So I have a lot, a lot, more to write about this festival but I wanted to say something briefly about what I took to be the ethos, the sense, of Meeting of the Styles this year, which was a kind of improvisation and generosity. Watching various artists paint (forgive my imperfect recollection of names) AIR crew, CBS Crew, NERD and PATH, STEF and DEMON, SUPHER, FLASH and CHUMBLY among many many others, and hanging out with a writer on hiatus, the kind OUTLET, I witnessed a kind of organic collaboration, communication through the vocabulary of color, and a shared sense of excitement and intense dedication. Starting around noon yesterday, facing large swathes of yet-to-be-primed walls artists had to take sketches on 8 by 11 inches of paper and transfer them to a scale of ten by eight feet, at minimum. They had to deal with random plant growth, a tree that stubbornly grew right up to a wall, uneven brick, confining alleys, and produce something fantastic.
Observing artists do an activity that is frequently understood as ego driven, but do so in a collaborative, generous way (sharing gloves, paint, ideas, smokes, beers) is a powerful reminder that art can startle us, change us, and open us up to different ways of thinking.

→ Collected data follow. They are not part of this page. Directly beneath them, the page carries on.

Calculated properties

HSE06 gives FeBiBa2S5 (No. 62) a cell parameter a of 12.219 Å, a lattice constant b of 8.903 Å and a length of lattice vector c of 9.037 Å. Experimentally, it has a = 12.096, b = 8.893, c = 8.824 Å (orthorhombic Pnma, powder, 300 K, synchrotron XRPD Rietveld, on the paper's own axes).
revTPSS gives α-phosphorus sesquisulfide (remark: it relaxed far from the starting structure) a cell parameter a of 11.857 Å, a lattice constant b of 10.627 Å and a length of lattice vector c of 18.639 Å. Experiment gives P4S3 (Pnma) a = 10.456, b = 9.548, c = 13.625 Å (diffraction, on the paper's own axes).
r²SCAN+U+rVV10 gives CdCl2-type ferrous chloride a volume of 21.6 A^3/atom. In experiments on it, the volume is 21.91 Å³/atom (diffraction).
r2SCAN gives inverse perovskite lithium barium fluoride (geometry optimized at the r²SCAN-D4 level) a high-frequency dielectric constant of 2.51.
PBE+D3 gives zinc blende gallium nitride (No. 216) an ω_TO(Γ) of 533 cm-1. In experiments on it, the zone-centre TO phonon is 552 cm⁻¹ (cubic, 298 K, Raman scattering).
BLYP predicts that dicopper antimonide (Cu2Sb) (No. 129) has a cell parameter a of 4.178 Å and a length of lattice vector c of 6.200 Å. In the lab, it shows a = 4 Å (tP6).
MACE-MPA-0 (a learned potential that was trained on PBE), at its own relaxed structure and not DFT's predicts that UB4 (P4/mbm) has a heat of formation of -0.52 eV/atom. Experiment gives UB4 (P4/mbm) a formation enthalpy of -245.7 kJ/mol (298 K).
revPBE predicts that calcite-type zinc carbonate has an elastic stiffness constant C33 of 130 GPa, an elastic stiffness constant C44 of 29.1 GPa and an elastic stiffness constant C66 of 50.9 GPa.
vdW-DF3-opt2 predicts that beryl (Be3Al2Si6O18) has a theoretical smallest direct gap of 5.11 eV. Experiment gives Be3Al2Si6O18 (P6/mcc) a band gap of 8.9 eV (single crystal, 300 K, estimate from VUV reflection and luminescence excitation spectra).
r²SCAN0 gives rhombohedral BiI3 (R-3) a heat of formation of -0.54 eV/atom. Experimentally, it has a formation enthalpy of -150 kJ/mol, or -0.389 eV/atom (298 K).
RPBE predicts that zinc blende ZnS has a heat of formation of -0.78 eV/atom. When it is measured, the formation enthalpy is -205 kJ/mol (zincblende, 298 K).
vdW-DF2 gives AgGdGe (No. 189) a spin moment at the Gd site of 6.92 μB.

At 27th and Kedzie after interviewing Caesar (transcript to follow) I stood in silence watching, listening to the guys work. “I hate how these fucking white lines got fucked up!” a writer lamented– “Fucking cans. But yo, just make your letters and I’ll make it work ” he suggested. The alley hosted the rhythms of gentle exhales, kind of a hissing and kind of a whisper, of spray cans, hinting at the life walls have and the imaginative resources they can offer to us.
This event is not without politics or controversy. Nothing is. But I felt lucky to be able to see artists from Texas, the Bay Area, Chicago, LA, New Mexico, Detroit sharing spaces, and sharing ideas. At the opening party on Friday night Illuminati Congo rhymed about how “we are all energy” and listening, smelling and seeing the outpouring of expression via aerosol cans across four different sets of walls in South West Chicago, there is visual evidence to prove his point.